Back in 2016 residents of a property an hour’s drive from Wichita, Kansas, were suffering through some very strange and unpredictable activities. They were visited by federal agents, ambulances, police, trespassers, and harassers. They were equated with criminals for over 10 years, with no idea why.
They were the victims of default values.
This rural property, with a nearest neighbor a mile away, happens to be located very near the literal middle of the United States. If you put a pin dead-center on a USA map, that pin would touch this property in the town of Potwin. So when Massachusetts company MaxMind began collecting and selling digital mapping services, mapping IP address to GPS coordinates, they used those middle-of-the-country coordinates as a default for any IP address it couldn’t place nationally. The result:
600 million IP addresses were associated with the front yard of James and Theresa Arnold's house.

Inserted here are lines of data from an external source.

Simulation summary

NaGaSnP2 in P63mc, (21-30) surface by DFT (r2SCAN) => surface energy 0.82 J m-2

We ran PBEsol (partly with r2SCAN force constants) + T-matrix and Boltzmann transport on oxygen at the carbon position in 4H-SiC (4H, hex. C site, net charge +2, 1E+20 defects/cc, excl. free-carrier scattering, orientation avg.) (remark: the same calculation in r2SCAN missed its lab check on dopants that give free carriers; the defect's scattering is probably a little low) and found that its lattice thermal conductivity at 200 K is 435 W/(m K), its lattice thermal conductivity at 400 K is 173 W/(m K) and its lattice thermal conductivity at 600 K is 113 W/(m K).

Calculated properties

Within HSE06, Mg3TiNi2 (Fd-3m) (r2SCAN structure) is found to have a product of bulk resistivity and electron mean free path, ρ₀λ, for constant mean free path of 23.0 ×10⁻¹⁶ Ω m².
Within GGA-PBEsol, platinum bismuth selenide (Pt3Bi2Se2) (I213, no. 199) (r2SCAN structure) is found to have a product of bulk resistivity and electron mean free path, ρ₀λ, for constant mean free path of 32.6 ×10⁻¹⁶ Ω m².
Within HSE06, the Sr-Cu-Sn compound SrCu2Sn2 (C2/m, no. 12) (r2SCAN structure, axes b < c < a) is found to have a product of bulk resistivity and electron mean free path ρ_0λ (constant λ, conductivity averaged over directions) of 16.0 ×10⁻¹⁶ Ω m².
Within HSE06, SrAg4Sb2 (R-3m) (r2SCAN structure) is found to have a resistivity–mean free path product for transport along a, constant-λ approximation of 72.0 ×10⁻¹⁶ Ω m², a (ρ₀λ)_c, constant mean free path of 89.7 ×10⁻¹⁶ Ω m² and a product of bulk resistivity and electron mean free path ρ_0λ (constant λ, conductivity averaged over directions) of 77.1 ×10⁻¹⁶ Ω m².
Within LAK, the Ba-Pt compound BaPt5 (P6/mmm, no. 191) (r2SCAN structure) is found to have a resistivity–mean free path product for transport along a, constant-λ approximation of 17.4 ×10⁻¹⁶ Ω m², a (ρ₀λ)_c, constant mean free path of 10.4 ×10⁻¹⁶ Ω m² and a product of bulk resistivity and electron mean free path ρ_0λ (constant λ, conductivity averaged over directions) of 14.2 ×10⁻¹⁶ Ω m².
Within r²SCAN, the Li-Ga compound Li2Ga (Cmcm, no. 63) (r2SCAN structure, axes c < a < b) is found to have a resistivity–mean free path product for transport along a, constant-λ approximation of 16.8 ×10⁻¹⁶ Ω m², a b-axis ρ₀λ figure of merit in the constant-mean-free-path approximation of 21.0 ×10⁻¹⁶ Ω m², a (ρ₀λ)_c, constant mean free path of 11.8 ×10⁻¹⁶ Ω m² and a product of bulk resistivity and electron mean free path ρ_0λ (constant λ, conductivity averaged over directions) of 15.6 ×10⁻¹⁶ Ω m².
Within GGA-PBEsol, lanthanum iridium phosphide (LaIrP) (I41md, no. 109) (r2SCAN structure) is found to have a resistivity–mean free path product for transport along a, constant-λ approximation of 17.9 ×10⁻¹⁶ Ω m², a (ρ₀λ)_c, constant mean free path of 24.1 ×10⁻¹⁶ Ω m² and a product of bulk resistivity and electron mean free path ρ_0λ (constant λ, conductivity averaged over directions) of 19.6 ×10⁻¹⁶ Ω m².
the Sc-Cu-In compound ScCu4In (F-43m, no. 216) (r2SCAN structure) was studied in LAK, where its product of bulk resistivity and electron mean free path, ρ₀λ, for constant mean free path equals 112 ×10⁻¹⁶ Ω m².
Zr7As4 (C2/m) (r2SCAN structure, axes b < c < a) was studied in HSE06, where its product of bulk resistivity and electron mean free path ρ_0λ (constant λ, conductivity averaged over directions) equals 29.3 ×10⁻¹⁶ Ω m².
calcium nickel silicide (CaNi2Si) (P63/mmc, no. 194) was studied in r²SCAN (remark: not checked against measurements), where its resistivity–mean free path product for transport along a, constant-λ approximation equals 7.33 ×10⁻¹⁶ Ω m², its (ρ₀λ)_c, constant mean free path equals 35.9 ×10⁻¹⁶ Ω m² and its directionally averaged resistivity–mean free path product, constant-λ approximation equals 9.98 ×10⁻¹⁶ Ω m².
Within GGA-PBEsol, B19 AuCd (Pmma) (r2SCAN structure, axes b < a < c) is found to have a resistivity–mean free path product for transport along a, constant-λ approximation of 8.91 ×10⁻¹⁶ Ω m², a b-axis ρ₀λ figure of merit in the constant-mean-free-path approximation of 9.40 ×10⁻¹⁶ Ω m², a (ρ₀λ)_c, constant mean free path of 9.71 ×10⁻¹⁶ Ω m² and a product of bulk resistivity and electron mean free path ρ_0λ (constant λ, conductivity averaged over directions) of 9.32 ×10⁻¹⁶ Ω m².
Within r²SCAN, ZrSiTe (P4/nmm, no. 129) (r2SCAN structure) (remark: without dispersion, so weakly bound layers or chains may lie too far apart) is found to have a resistivity–mean free path product for transport along a, constant-λ approximation of 20.5 ×10⁻¹⁶ Ω m², a (ρ₀λ)_c, constant mean free path of 181 ×10⁻¹⁶ Ω m² and a product of bulk resistivity and electron mean free path ρ_0λ (constant λ, conductivity averaged over directions) of 29.1 ×10⁻¹⁶ Ω m².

Here's an article that describes the problem the family had:
The Maddening Story Of The Kansas House Blamed For Everything
At Earley we’ve affectionately referred to the magnitude of these problems using an Aardvark index. This metric is so-named because one of our customers had once assigned a default term list to a mandatory input field. Whenever a user uploaded a document but chose to skip (or skimp) assigning a meaningful value to that field, the platform automatically tagged the document with the alphabetically first term. By the time they realized this was happening, a majority of their content was tagged with the word—yes, you guessed it—aardvark. Going forward, the company tracked the Aardvark index as a way of measuring data quality. Their goal: to get to zero.
What's nice about the aardvark index, in any incarnation, is that it becomes a metric that can be observed and tracked over time. It also has a built-in social capital. It's fun. People are interested in watching a value like this go up and down, whether for business reasons or personal.
We all know that data quality matters, but getting traction is hard work. Often there is no Aardvark index, and when there is, it's already something troubling. Knowing which data values matter, and then capturing the attention of stakeholders and management at the same time, is a hard thing to do. It tends not to happen organically, but requires a concerted effort by data stewards. And it's an effort that not enough companies make.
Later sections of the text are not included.